A few of the hundred-plus alleged scammers involved in a massive fake-credit-card ring are led into Queens court
Cops corral 110 in ‘fraud’ spend spree
A cast of unsavory characters from Queens was busted for allegedly manufacturing thousands of bogus credit cards and using them on massive shopping sprees and luxury vacations, The Post has learned.
The two-year investigation ended this week, as authorities smashed several fraud rings and arrested 110 people around the borough, according to court records and sources.
“They went everywhere -- Apple stores, Macy’s, Nordstrom’s, anywhere you can possible imagine,” said a law-enforcement source.
One of the rings was led by Amar Singh, who was described in court papers as “overseeing the entire operation” -- including an army of shoppers and fences to convert high-end goods to cash.
Singh allegedly received blank credit cards and account numbers from his contacts and had a whole crew of henchmen to help cash in with the phony plastic.
To complete the ruse, the crew allegedly forged identity cards.
Sources said that Singh employed his girlfriend, Neaj Punjani Singh, 21, as his top lieutenant -- and that she would receive the high-ticket items purchased with the fake cards and funnel the cash through her personal bank account.
“They all go shopping: You go here, you go there, you buy this, you buy that,” the source said.
Both Singhs were held on $1 million bail.
The Queens District Attorney’s Office and the NYPD declined comment, citing a press conference planned for today.
Investigators had been watching the various rings for two years, according to sources.
One defendant, Carlos Plaza, 26, was using forged cards to jet down to Miami and Puerto Rico on a private jet, the sources said.
“They were partying. This was bought on stolen credit cards,” a source said.
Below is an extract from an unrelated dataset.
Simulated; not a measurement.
{"reaction": "Mo(acac)3 + NH3 → Mo(NH2)(acac)2 + Hacac", "what": "Exchange of acac in tris(acetylacetonato)molybdenum with NH3, in the gas", "ligands": {"acac": "acetylacetonato", "NH2": "amido"}, "about": "Each species is calculated as one uncharged molecule in vacuum, in its lowest form found, whatever its form in a real solid, liquid or vapour. Molecules are chosen to fill series, and some have never been made.", "series": ["Exchange of acac in M(acac)3 with NH3, in the gas", "Exchange of X in MoX3 with NH3, in the gas"], "method": {"program": "The DFT code, in Gaussian basis sets, with all electrons and scalar relativity (X2C).", "structures": "Shapes, conformers and spins were searched with the learned potential OrbMol-v2. The lowest few of each spin were then relaxed in PBE0-D3(BJ), which also gave the harmonic vibrations. That used x2c-TZVPPall on C and H, and the energies' basis on other atoms.", "energies": "Single points on those structures, each with a search for lower electronic states, in x2c-TZVPPall (quadruple zeta from K on) with added diffuse functions, and with no counterpoise correction. Open shells are unrestricted, and so is a singlet where that lowers it. Each species has the spin that is lowest in ωB97M-V, which is the main method. ωB97M(2) is a double hybrid. Its second-order term can fail badly for a partly filled d shell, above all in the first row.", "thermal_terms": "An ideal gas at 1 bar, of rigid rotors with PBE0-D3(BJ)'s unscaled harmonic vibrations. The entropy of modes under about 100 cm⁻¹ is damped by Grimme's formula. Only one conformer counts, so entropies and free energies of floppy molecules are rough. All the methods share these terms, and the spin–orbit shift.", "charges_and_bond_orders": "Intrinsic charges and spin populations come from the DFT code's own form of intrinsic atomic orbitals, and bond orders are Wiberg–Mayer indices in similar orbitals.", "spin_orbit_coupling": "Its shift is that of self-consistent two-component PBE0, in a triple-zeta basis with spin–orbit core potentials on heavy atoms. A light degenerate radical has its first-order lowering instead, and a free F, Cl or Br atom has its hydride's shift plus that lowering (an atom's from the DFT code's built-in PBE atom)."}, "check_against_measurements": "This reaction counts as unchecked, as the check had too few cases like it. On 30 measured exchange enthalpies (nearly all the mean, per ligand, of replacing all of a centre's halides, methyls or hydrides with HF or water), ωB97M-V is off by a mean of 5 kJ/mol (11%), and passes the marks that were set beforehand.", "check_of_the_search": "Of 139 random reactions that were searched again, with 2.5 times the effort and other random starts, 0 of 263 species and 2 of 32 saddles came out over 4 kJ/mol lower. The largest fall in a barrier was 41 kJ/mol (13%). The reaction enthalpies moved by a mean of 0.1 kJ/mol (0.04%). That leaves out 1 whose repeat hadn't ended.", "doubts": ["Some of these results are doubtful; see the notes after them."], "products_less_reactants": {"enthalpy_at_298_K_kJ_per_mol": {"ωB97M-V": 163.1, "PBE0-D3(BJ)": 150.8, "r²SCAN-D4": 162.4, "ωB97M(2)": 166.1}, "agreement": "The 4 values agree on its sign. They span 15 kJ/mol, or 9% of ωB97M-V's.", "its_parts_kJ_per_mol": {"ωB97M-V electronic energy": 165.4, "spin–orbit shift": -0.1, "PBE0-D3(BJ) zero-point energy": 1.8, "heating to 298 K": -4.0}, "PBE0-D3(BJ)_entropy_at_298_K_J_per_mol_K": 66, "ωB97M-V_Gibbs_energy_at_1_bar_kJ_per_mol": {"298 K": 144, "500 K": 129, "700 K": 114}, "D3(BJ)_dispersion's_part_of_PBE0's_value_kJ_per_mol": 6.9}, "barrier": {"path": "One step, in the reactant's spin, in which one molecule of the co-reactant binds to the centre, and passes a hydrogen to the leaving ligand's donor atom. No other mechanism was searched, and one may be faster. Any complex of the two reactants isn't calculated here. Where a Lewis acid meets a base such as NH3 or H2O, the barrier from their complex can be higher by 100 kJ/mol or more.", "search": "It's the lowest found in 32 tries with the learned potential OrbMol-v2, refined in PBE0-D3(BJ). Only the potential's own saddle, which lies close by, was followed downhill to both sides.", "check_against_measurements": "This kind of step is unchecked, as the check had no such case. A check on 9 measured activation energies (of β-hydride elimination from alkyls of B, Al and Ga, and of the decay of SiH4, Si2H6 and GeH4) missed its marks, as only 5 gave a saddle in PBE0. With ωB97M-V added for such saddles, 9 of the same cases give one, and ωB97M-V is off by a mean of 10 kJ/mol (6.3%), and most on Si2H6, whose saddle lies under its products. Its changes between like molecules are 83% off, and too few are clear for a verdict.", "notes": ["In enthalpy the saddle lies below the separate products, so parting those takes more than this barrier."], "from_the_separate_reactants_to_the_saddle_without_tunnelling": {"enthalpy_at_298_K_kJ_per_mol": {"ωB97M-V": 131.2, "PBE0-D3(BJ)": 124.3, "r²SCAN-D4": 136.3, "ωB97M(2)": 136.6}, "agreement": "The 4 values agree on its sign. They span 12 kJ/mol, or 9% of ωB97M-V's.", "its_parts_kJ_per_mol": {"ωB97M-V electronic energy": 135.3, "spin–orbit shift": 0.0, "PBE0-D3(BJ) zero-point energy": 0.2, "heating to 298 K": -4.3}, "PBE0-D3(BJ)_entropy_at_298_K_J_per_mol_K": -135, "ωB97M-V_Gibbs_energy_at_1_bar_kJ_per_mol": {"298 K": 171, "500 K": 200, "700 K": 228}, "D3(BJ)_dispersion's_part_of_PBE0's_value_kJ_per_mol": -17.1}, "saddle_in_PBE0-D3(BJ)": {"imaginary_wavenumber_cm⁻¹": 354, "breaking": [{"bond": "N–H", "length_Å": 1.649, "order": 0.22}, {"bond": "Mo–O", "length_Å": 2.247, "order": 0.26}], "forming": [{"bond": "O–H", "length_Å": 1.062, "order": 0.55}, {"bond": "Mo–N", "length_Å": 2.071, "order": 0.68}], "moving_hydrogen's_intrinsic_charge_e": 0.38, "centre's_intrinsic_charge_e": 1.39, "atoms_Å": "Mo 0.000 0.000 0.000; C 2.512 3.414 -0.872; C 1.909 2.055 -1.039; O 1.063 1.735 -0.146; C 2.297 1.257 -2.119; C 1.827 -0.031 -2.395; C 2.358 -0.771 -3.583; O 0.963 -0.658 -1.709; H 3.230 3.649 -1.655; H 1.716 4.161 -0.873; H 3.003 3.471 0.101; H 3.033 1.669 -2.794; H 3.081 -0.189 -4.148; H 1.526 -1.049 -4.233; H 2.824 -1.699 -3.245; C 2.823 -1.445 3.078; C 1.610 -0.789 2.491; O 1.552 -0.785 1.227; C 0.647 -0.245 3.351; C -0.530 0.401 2.961; C -1.452 0.941 4.012; O -0.915 0.586 1.767; H 2.866 -2.484 2.741; H 3.718 -0.949 2.696; H 2.830 -1.419 4.165; H 0.835 -0.323 4.412; H -1.569 2.016 3.864; H -1.091 0.751 5.021; H -2.439 0.491 3.887; C -0.043 -3.668 0.502; C -1.164 -3.104 -0.293; O -1.340 -1.802 -0.079; C -1.928 -3.845 -1.125; C -3.037 -3.333 -1.912; C -3.776 -4.346 -2.748; O -3.370 -2.159 -1.913; H 0.892 -3.174 0.224; H 0.051 -4.741 0.347; H -0.205 -3.467 1.563; H -1.696 -4.899 -1.194; H -4.570 -3.856 -3.306; H -3.089 -4.841 -3.439; H -4.202 -5.124 -2.109; N -1.716 0.396 -1.090; H -1.931 -1.197 -0.722; H -1.686 0.558 -2.088; H -2.412 1.016 -0.695"}}, "repeat_with_ωB97M-V's_structures": {"barrier": {"enthalpy_at_298_K_kJ_per_mol": {"ωB97M-V": 128.3, "PBE0-D3(BJ)": 121.3, "r²SCAN-D4": 132.7, "ωB97M(2)": 133.0}, "change_from_the_first_kJ_per_mol": {"ωB97M-V electronic energy": 0.3, "zero-point energy": -3.7}}}, "rates": {"method": "Transition-state theory for this one path, with no tunnelling or recrossing, for a free precursor molecule in 100 Pa of the co-reactant. It's capped where the step or its reverse would outrun the collisions of hard spheres 5 Å across. Where the two bind by over about 90 kJ/mol, most of the precursor can be held as their complex, and reacts more slowly than this. It's the forward rate alone, in the high-pressure limit, so a small molecule at a reactor's pressure can be far slower, and a surface far faster. The rates aren't checked against measurements, and an error of 10 kJ/mol changes one 8-fold at 300 °C. The methods share their entropies, whose error can be tenfold too, and isn't in the spread.", "200 °C": {"log10_of_the_rate_per_s": {"ωB97M-V": -11.7, "PBE0-D3(BJ)": -10.9, "r²SCAN-D4": -12.2, "ωB97M(2)": -12.2}, "spread_across_methods_in_powers_of_ten": 1.4, "in_ωB97M-V": {"set_by": "the saddle", "ΔH_kJ_per_mol": 132, "log10_of_the_prefactor_of_exp(−ΔH/RT)_per_s": 2.9}}, "300 °C": {"log10_of_the_rate_per_s": {"ωB97M-V": -9.1, "PBE0-D3(BJ)": -8.5, "r²SCAN-D4": -9.6, "ωB97M(2)": -9.6}, "spread_across_methods_in_powers_of_ten": 1.1, "in_ωB97M-V": {"set_by": "the saddle", "ΔH_kJ_per_mol": 132, "log10_of_the_prefactor_of_exp(−ΔH/RT)_per_s": 3.0}}, "400 °C": {"log10_of_the_rate_per_s": {"ωB97M-V": -7.3, "PBE0-D3(BJ)": -6.7, "r²SCAN-D4": -7.7, "ωB97M(2)": -7.7}, "spread_across_methods_in_powers_of_ten": 1.0, "in_ωB97M-V": {"set_by": "the saddle", "ΔH_kJ_per_mol": 133, "log10_of_the_prefactor_of_exp(−ΔH/RT)_per_s": 3.0}}}, "species": [{"species": "Mo(acac)3", "name": "tris(acetylacetonato)molybdenum", "formula": "C15H21MoO6", "spin": "quartet", "⟨S²⟩_in_ωB97M-V": 3.759, "spins_tried": ["doublet", "quartet"], "electronic_energies_of_other_low_spins_over_this_one_kJ_per_mol": {"broken-symmetry doublet (a mixture of spins, with ⟨S²⟩ = 1.67 in ωB97M-V)": {"ωB97M-V": 63.3, "PBE0-D3(BJ)": 57.9, "r²SCAN-D4": 50.7, "ωB97M(2)": 60.3}}, "starts_relaxed": {"by the learned potential": 38, "by DFT, until clearly higher": 2}, "in_PBE0-D3(BJ)": {"bonds_to_the_centre": [{"ligand": "acac", "count": 3, "binds": "by 2 of its 2 possible donor atoms", "distances_Å": {"Mo–O": [2.068, 2.068]}, "sum_of_those_bonds'_orders": 0.9, "ligand's_intrinsic_charge_e": -0.48}], "angles_degrees": {"O–Mo–O": [88, 89, 90, 91, 92, 178, 179]}, "centre's_charge_e": {"intrinsic": 1.44, "Bader": 2.11}, "centre's_intrinsic_spin_population": 2.67, "dipole_moment_D": 0.03, "highest_filled_level_eV": -4.91, "orbital_gap_eV": 3.21, "zero_point_energy_kJ_per_mol": 890.7, "entropy_at_298_K_J_per_mol_K": 716, "strongest_harmonic_infrared_bands_[cm⁻¹,km/mol]": [[1446, 515], [1473, 208], [1501, 255], [1573, 1087], [1623, 1403]], "atoms_Å": "Mo 0.000 0.000 0.000; C 1.101 3.856 -1.705; C 1.075 2.369 -1.524; O 0.347 1.957 -0.572; C 1.825 1.562 -2.385; C 1.889 0.166 -2.345; C 2.753 -0.558 -3.331; O 1.268 -0.579 -1.528; H 1.759 4.167 -2.513; H 0.087 4.206 -1.909; H 1.421 4.326 -0.773; H 2.405 2.060 -3.147; H 3.245 0.116 -4.028; H 2.143 -1.275 -3.884; H 3.508 -1.131 -2.788; C 2.849 0.401 3.272; C 1.532 0.440 2.559; O 1.576 0.120 1.333; C 0.382 0.809 3.264; C -0.910 0.881 2.736; C -2.041 1.312 3.618; O -1.236 0.612 1.541; H 3.252 -0.612 3.218; H 3.555 1.055 2.757; H 2.768 0.703 4.314; H 0.503 1.063 4.307; H -2.493 2.215 3.201; H -1.722 1.507 4.640; H -2.812 0.539 3.617; C -1.250 -4.123 0.649; C -1.262 -2.737 0.082; O -0.357 -1.968 0.525; C -2.231 -2.393 -0.865; C -2.357 -1.148 -1.489; C -3.460 -0.931 -2.479; O -1.606 -0.145 -1.294; H -0.294 -4.595 0.412; H -2.060 -4.739 0.265; H -1.318 -4.067 1.737; H -2.944 -3.156 -1.140; H -3.031 -0.609 -3.429; H -4.062 -1.824 -2.636; H -4.101 -0.121 -2.125"}}, {"species": "NH3", "name": "ammonia", "formula": "H3N", "smiles": "N", "spin": "singlet"}, {"species": "Mo(NH2)(acac)2", "name": "bis(acetylacetonato)(amido)molybdenum", "formula": "C10H16MoNO4", "spin": "quartet", "⟨S²⟩_in_ωB97M-V": 3.763, "spins_tried": ["doublet", "quartet"], "electronic_energies_of_other_low_spins_over_this_one_kJ_per_mol": {"doublet": {"ωB97M-V": 33.1, "PBE0-D3(BJ)": 16.1, "r²SCAN-D4": 4.6, "ωB97M(2)": 15.1}}, "starts_relaxed": {"by the learned potential": 66, "by DFT, until clearly higher": 3}, "in_PBE0-D3(BJ)": {"bonds_to_the_centre": [{"ligand": "NH2", "count": 1, "distances_Å": {"Mo–N": 1.956}, "bond_order": 1.02, "relaxed_force_constant_N_per_m": 326, "ligand's_intrinsic_charge_e": -0.35}, {"ligand": "acac", "count": 2, "binds": "by 2 of its 2 possible donor atoms", "distances_Å": {"Mo–O": [2.072, 2.084]}, "sum_of_those_bonds'_orders": 0.88, "ligand's_intrinsic_charge_e": -0.49}], "angles_degrees": {"N–Mo–O": [91, 139], "O–Mo–O": [82, 87, 91, 178]}, "centre's_charge_e": {"intrinsic": 1.33, "Bader": 1.94}, "centre's_intrinsic_spin_population": 2.79, "dipole_moment_D": 2.33, "highest_filled_level_eV": -4.75, "orbital_gap_eV": 3.08, "zero_point_energy_kJ_per_mol": 660.2, "entropy_at_298_K_J_per_mol_K": 607, "strongest_harmonic_infrared_bands_[cm⁻¹,km/mol]": [[637, 171], [1442, 415], [1572, 734], [1620, 626], [1634, 212]], "atoms_Å": "Mo 0.000 0.000 0.000; N -0.540 0.788 -1.707; H -0.037 0.687 -2.578; H -1.364 1.357 -1.848; C 1.901 1.114 3.774; C 0.823 0.979 2.743; O 1.193 0.469 1.643; C -0.471 1.417 3.042; C -1.562 1.406 2.168; C -2.875 1.960 2.628; O -1.551 0.965 0.979; H 1.537 1.540 4.706; H 2.335 0.131 3.966; H 2.699 1.744 3.376; H -0.634 1.829 4.028; H -2.837 2.328 3.651; H -3.174 2.771 1.961; H -3.636 1.182 2.548; C 3.282 -2.517 -1.379; C 2.065 -2.118 -0.604; O 1.573 -0.990 -0.913; C 1.562 -2.983 0.373; C 0.418 -2.768 1.147; C -0.027 -3.825 2.111; O -0.319 -1.737 1.108; H 3.053 -2.493 -2.446; H 4.070 -1.781 -1.204; H 3.645 -3.505 -1.107; H 2.089 -3.914 0.523; H 0.650 -4.676 2.138; H -1.026 -4.165 1.832; H -0.104 -3.387 3.108"}}, {"species": "Hacac", "name": "acetylacetone (enol)", "formula": "C5H8O2", "smiles": "CC(=O)/C=C(/C)O", "spin": "singlet"}], "notes_on_the_results": {"doubts": ["In PBE0-D3(BJ), the saddle lies at a step in D3's energy, where the metal's dispersion coefficients switch with its coordination number. That can hold a structure like a wall, and falsely stiffen a vibration, and so move the barrier's enthalpy in every method. With ωB97M-V's structures and vibrations, which have no D3, that enthalpy in ωB97M-V goes from 131 to 128 kJ/mol, a change of 2%."]}, "run_times": ["search over shapes, conformers and spins, with the learned potential OrbMol-v2, 4 runs (4 to 43 atoms): 11 to 665 s each on 4 vCPUs (AMD EPYC).", "PBE0-D3(BJ) relaxations and vibrations, in the DFT code (43 atoms): 1,799 s on 32 vCPUs (AMD EPYC).", "single points in four functionals, with PBE0's charges and bond orders, in the DFT code, 5 runs (43 to 47 atoms): 235 to 494 s each on 32 vCPUs (AMD EPYC, Intel Xeon).", "PBE0-D3(BJ) relaxations and vibrations, in the DFT code, 2 runs (4 to 15 atoms): 7 to 47 s each on 4 vCPUs (AMD EPYC).", "single points in four functionals, with PBE0's charges and bond orders, in the DFT code, 3 runs (4 to 15 atoms): 7 to 66 s each on 4 vCPUs (AMD EPYC).", "PBE0-D3(BJ) relaxations and vibrations, in the DFT code (32 atoms): 1,450 s on 16 vCPUs (AMD EPYC).", "single points in four functionals, with PBE0's charges and bond orders, in the DFT code, 2 runs (32 atoms): 254 to 335 s each on 16 vCPUs (AMD EPYC).", "PBE0 single points without and with spin–orbit coupling, in the DFT code, 3 runs (32 to 47 atoms): 165 to 326 s each on 16 vCPUs (AMD EPYC).", "PBE0 single points without and with spin–orbit coupling, in the DFT code, 2 runs (4 to 15 atoms): 3 to 7 s each on 4 vCPUs (AMD EPYC).", "search for the saddle point, with the learned potential OrbMol-v2 (47 atoms): 1,418 s on 4 vCPUs (AMD EPYC).", "PBE0-D3(BJ) saddle search and vibrations, in the DFT code (47 atoms): 717 s on 32 vCPUs (AMD EPYC).", "ωB97M-V saddle search, relaxations and vibrations, in the DFT code (47 atoms): 169 s on one H100."]}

Plaza is charged with enterprise corruption, identity theft and grand larceny.
He allegedly manufactured credit cards in his Richmond Hill home and was held on $250,000 bail.
Investigators, who used extensive wiretaps, also came across other crimes during the probe, sources said.
Angel Quinones, a security guard with military experience, was charged with grand larceny for allegedly stealing more than $850,000 worth of computer equipment from a Citigroup location. He was held on $100,000 bail.
The parade of arrests had local bail bondsmen working overtime.
“This is a once-a-year kind of bust. These are the biggest enterprise-corruption cases we’ve seen,” said Jason Fordin, vice president of Empire Bail Bonds, noting that the only roundups of this size had involved gambling.
The credit-card fraud defendants represent “the diversity of Queens,” he said.